What's been the biggest adjustment for you since becoming a dad?
ANDREW McMAHON: That's an interesting question. We wanted it for a while, and had to put a lot of work into it, because obviously with all the stuff I went through, we had to do IVF [in vitro fertilization]. In a weird way, the big adjustment came before she got here: preparing the record and having to find the balance between being home and doing the doctor's appointments while doing all the creative, [writing] the album and record[ing] it. But since she's been here, it's surprisingly made things a little bit more peaceful in my world, I would say.
You are probably the only new dad who would say that.
[Laughs.] It was a welcome change for me. If nothing else, it's lent a pretty significant amount of focus to the work I've been doing lately, because I don't have as much free time.
Was it a challenge not to make this entire record be about impending fatherhood and Cecilia?
It wasn't as hard as I thought it would be going into it. There were multiple phases of the writing process of the record. The first one was the "hiding out in Topanga" phase. I rented this shack in the Topanga Canyon, and I would sit there with my keyboard. I really wanted to focus on getting back into my piano playing. Being alone and not really being forced to record right away—[I had] the ability to write a bad song if I wanted to write a bad song, or write the kind of song that maybe won't make the record, but may help me get to the songs that I wanted for the record.
In that phase, there was tons of music that came out, but the first thing that came out was "Rainy Girl." That was the moment where I was like, "Okay, this feels like where I'm at." It's a song about being excited to meet the baby. The next one that came was "See Her On The Weekend," which is not so much about the baby as it was about being in this cabin in Topanga while my wife was back home in Orange County, pregnant, and I would spend these four or five days in this retreat writing and then come down. That's what the whole song was about.
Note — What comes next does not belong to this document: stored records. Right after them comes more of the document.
Relaxed structures: Fm-3m Co2FeGa(100) on Fm-3m Cu(100)

2 cells of Co2FeGa(100) on 5 of Cu(100), with [010] along [01-3]; the film is strained by −0.2% and −0.2% in the plane and +0.2% along its normal. The learned potential PET-MAD placed the film on the substrate, for up to three pairs of terminations. DFT then relaxed up to 6 Å on each side of the interface, with the rest of the substrate held and the rest of the film rigid, and the same atoms of each slab alone.

The interface (20 Co, 35 Cu, 10 Fe and 10 Ga atoms), relaxed in r2SCAN+rVV10:
75
Lattice="2.5239 5.0479 0 -5.0479 2.5239 0 0 0 38.4" pbc="T T F"
Cu -2.524 2.523 6.538
Cu 0 2.523 6.538
Cu -2.524 5.047 6.538
Cu 0 5.047 6.538
Cu -2.524 7.57 6.538
Cu -1.263 1.261 8.256
Cu -3.787 3.784 8.256
Cu -1.263 3.784 8.256
Cu 1.261 3.784 8.256
Cu -1.263 6.308 8.256
Cu 0.001 0.001 10.034
Cu -2.523 2.525 10.034
Cu 0.001 2.525 10.034
Cu -2.523 5.049 10.034
Cu 0.001 5.049 10.034
Cu -1.262 1.262 11.788
Cu -3.786 3.786 11.788
Cu -1.262 3.786 11.788
Cu 1.262 3.786 11.788
Cu -1.262 6.31 11.788
Cu 0 0 13.583
Cu -2.527 2.537 13.555
Cu -0.013 2.521 13.557
Cu 0.002 5.033 13.557
Cu -2.51 5.05 13.555
Cu -1.303 1.284 15.317
Cu 1.243 3.745 15.318
Cu -3.76 3.825 15.319
Cu -1.223 6.287 15.32
Cu -1.265 3.785 15.382
Cu -0.001 0.004 16.889
Cu -0.076 2.449 17.151
Cu -2.602 2.597 17.168
Cu 0.077 4.963 17.155
Cu -2.441 5.128 17.172
Fe -1.264 3.752 19.169
Ga -3.796 5.004 19.168
Ga -0.008 6.279 19.169
Fe -2.535 7.532 19.257
Co -0.633 1.868 20.565
Co -3.15 3.113 20.563
Co 0.612 4.386 20.563
Co -1.908 5.629 20.562
Ga -1.27 3.749 22.034
Fe -3.794 5.011 22.03
Fe -0.008 6.273 22.029
Ga -2.531 7.535 22.026
Co -0.639 1.853 23.429
Co -3.165 3.118 23.429
Co 0.626 4.381 23.429
Co -1.901 5.644 23.429
Fe -1.27 3.749 24.854
Ga -3.794 5.011 24.854
Ga -0.008 6.273 24.854
Fe -2.532 7.535 24.854
Co -0.639 1.856 26.27
Co -3.163 3.118 26.27
Co 0.623 4.38 26.27
Co -1.901 5.642 26.27
Ga -1.27 3.749 27.686
Fe -3.794 5.011 27.686
Fe -0.008 6.273 27.686
Ga -2.532 7.535 27.686
Co -0.639 1.856 29.102
Co -3.163 3.118 29.102
Co 0.623 4.38 29.102
Co -1.901 5.642 29.102
Fe -1.27 3.749 30.517
Ga -3.794 5.011 30.517
Ga -0.008 6.273 30.517
Fe -2.532 7.535 30.517
Co -0.639 1.856 31.933
Co -3.163 3.118 31.933
Co 0.623 4.38 31.933
Co -1.901 5.642 31.933

The strained slab of Fm-3m Co2FeGa(100) alone (20 Co, 10 Fe and 10 Ga atoms), relaxed in r2SCAN+rVV10:
40
Lattice="2.5239 5.0479 0 -5.0479 2.5239 0 0 0 25.92" pbc="T T F"
Ga -3.793 5.01 6.566
Ga -0.007 6.272 6.566
Fe -1.27 3.747 6.658
Fe -2.532 7.533 6.658
Co -0.638 1.855 7.936
Co -3.163 3.117 7.936
Co 0.623 4.379 7.936
Co -1.9 5.641 7.936
Ga -1.27 3.748 9.428
Fe -3.793 5.01 9.442
Fe -0.008 6.272 9.442
Ga -2.532 7.533 9.428
Co -0.639 1.855 10.822
Co -3.163 3.117 10.822
Co 0.623 4.379 10.822
Co -1.901 5.641 10.822
Fe -1.27 3.748 12.252
Ga -3.794 5.01 12.252
Ga -0.008 6.272 12.252
Fe -2.532 7.534 12.252
Co -0.639 1.855 13.668
Co -3.163 3.117 13.668
Co 0.623 4.379 13.668
Co -1.901 5.641 13.668
Ga -1.27 3.748 15.084
Fe -3.794 5.01 15.084
Fe -0.008 6.272 15.084
Ga -2.532 7.534 15.084
Co -0.639 1.855 16.5
Co -3.163 3.117 16.5
Co 0.623 4.379 16.5
Co -1.901 5.641 16.5
Fe -1.27 3.748 17.915
Ga -3.794 5.01 17.915
Ga -0.008 6.272 17.915
Fe -2.532 7.534 17.915
Co -0.639 1.855 19.331
Co -3.163 3.117 19.331
Co 0.623 4.379 19.331
Co -1.901 5.641 19.331

The interface (20 Co, 35 Cu, 10 Fe and 10 Ga atoms), relaxed in r2SCAN+rVV10:
75
Lattice="2.5239 5.0479 0 -5.0479 2.5239 0 0 0 38.4" pbc="T T F"
Cu -2.524 2.523 6.577
Cu 0 2.523 6.577
Cu -2.524 5.047 6.577
Cu 0 5.047 6.577
Cu -2.524 7.57 6.577
Cu -1.263 1.261 8.296
Cu -3.787 3.784 8.296
Cu -1.263 3.784 8.296
Cu 1.261 3.784 8.296
Cu -1.263 6.308 8.296
Cu 0.001 0.001 10.073
Cu -2.523 2.525 10.073
Cu 0.001 2.525 10.073
Cu -2.523 5.049 10.073
Cu 0.001 5.049 10.073
Cu -1.262 1.262 11.827
Cu -3.786 3.786 11.827
Cu -1.262 3.786 11.827
Cu 1.262 3.786 11.827
Cu -1.262 6.31 11.827
Cu -2.518 2.523 13.607
Cu -0.007 2.523 13.614
Cu 2.521 5.044 13.608
Cu -2.526 5.056 13.614
Cu -0.004 5.052 13.589
Cu -1.28 1.232 15.39
Cu -3.782 3.775 15.36
Cu -1.258 3.813 15.378
Cu 1.226 3.808 15.379
Cu -1.238 6.314 15.388
Cu -0.033 2.424 17.108
Cu -2.63 5.122 17.109
Cu -2.432 2.633 17.168
Cu -2.442 7.523 17.157
Cu -0.058 5.046 17.26
Co -1.003 0.891 19.036
Co 0.537 3.448 19.122
Co -0.891 6.742 19.07
Co -1.764 4.459 19.151
Fe -3.914 3.884 20.431
Ga -1.419 2.615 20.621
Ga -2.677 6.432 20.6
Fe -0.102 5.16 20.703
Co -0.729 0.759 21.999
Co -3.319 2.021 21.992
Co 0.516 3.231 21.987
Co -2.048 4.506 21.983
Fe -1.397 2.63 23.424
Ga -3.913 3.893 23.442
Ga -0.132 5.151 23.416
Fe -2.658 6.413 23.424
Co -0.764 0.736 24.834
Co -3.288 1.998 24.834
Co 0.498 3.26 24.834
Co -2.026 4.522 24.834
Ga -1.395 2.629 26.249
Fe -3.919 3.891 26.249
Fe -0.133 5.153 26.249
Ga -2.657 6.415 26.249
Co -0.764 0.736 27.665
Co -3.288 1.998 27.665
Co 0.498 3.26 27.665
Co -2.026 4.522 27.665
Fe -1.395 2.629 29.081
Ga -3.919 3.891 29.081
Ga -0.133 5.153 29.081
Fe -2.657 6.415 29.081
Co -0.764 0.736 30.497
Co -3.288 1.998 30.497
Co 0.498 3.26 30.497
Co -2.026 4.522 30.497
Ga -1.395 2.629 31.913
Fe -3.919 3.891 31.913
Fe -0.133 5.153 31.913
Ga -2.657 6.415 31.913

The strained slab of Fm-3m Co2FeGa(100) alone (20 Co, 10 Fe and 10 Ga atoms), relaxed in r2SCAN+rVV10:
40
Lattice="2.5239 5.0479 0 -5.0479 2.5239 0 0 0 25.92" pbc="T T F"
Co -0.78 0.739 6.49
Co -3.304 2.001 6.49
Co 0.482 3.263 6.49
Co -2.042 4.525 6.49
Ga -1.411 2.632 7.977
Fe -3.935 3.894 8.048
Fe -0.149 5.156 8.048
Ga -2.673 6.418 7.977
Co -0.78 0.739 9.414
Co -3.304 2.001 9.414
Co 0.482 3.263 9.414
Co -2.042 4.525 9.414
Fe -1.411 2.632 10.841
Fe -2.673 6.418 10.841
Ga -3.935 3.894 10.854
Ga -0.149 5.156 10.854
Co -0.78 0.739 12.252
Co -3.304 2.001 12.252
Co 0.482 3.263 12.252
Co -2.042 4.525 12.252
Ga -1.411 2.632 13.668
Fe -3.935 3.894 13.668
Fe -0.149 5.156 13.668
Ga -2.673 6.418 13.668
Co -0.78 0.739 15.084
Co -3.304 2.001 15.084
Co 0.482 3.263 15.084
Co -2.042 4.525 15.084
Fe -1.411 2.632 16.5
Ga -3.935 3.894 16.5
Ga -0.149 5.156 16.5
Fe -2.673 6.418 16.5
Co -0.78 0.739 17.915
Co -3.304 2.001 17.915
Co 0.482 3.263 17.915
Co -2.042 4.525 17.915
Ga -1.411 2.632 19.331
Fe -3.935 3.894 19.331
Fe -0.149 5.156 19.331
Ga -2.673 6.418 19.331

Eventually, [the album] steered into this more reflective territory, where it was a combination of this moment I'm in now and also circling back to some of the themes that were on the first Jack's Mannequin record, of coming back to Southern California and starting a new life over again.
Anyone who's followed your catalog will recognize familiar imagery throughout Andrew McMahon In The Wilderness. But there is a distinct vibe of looking back—the emotions on the record aren't quite as immediate and on the surface. You feel them, but they're not necessarily intense.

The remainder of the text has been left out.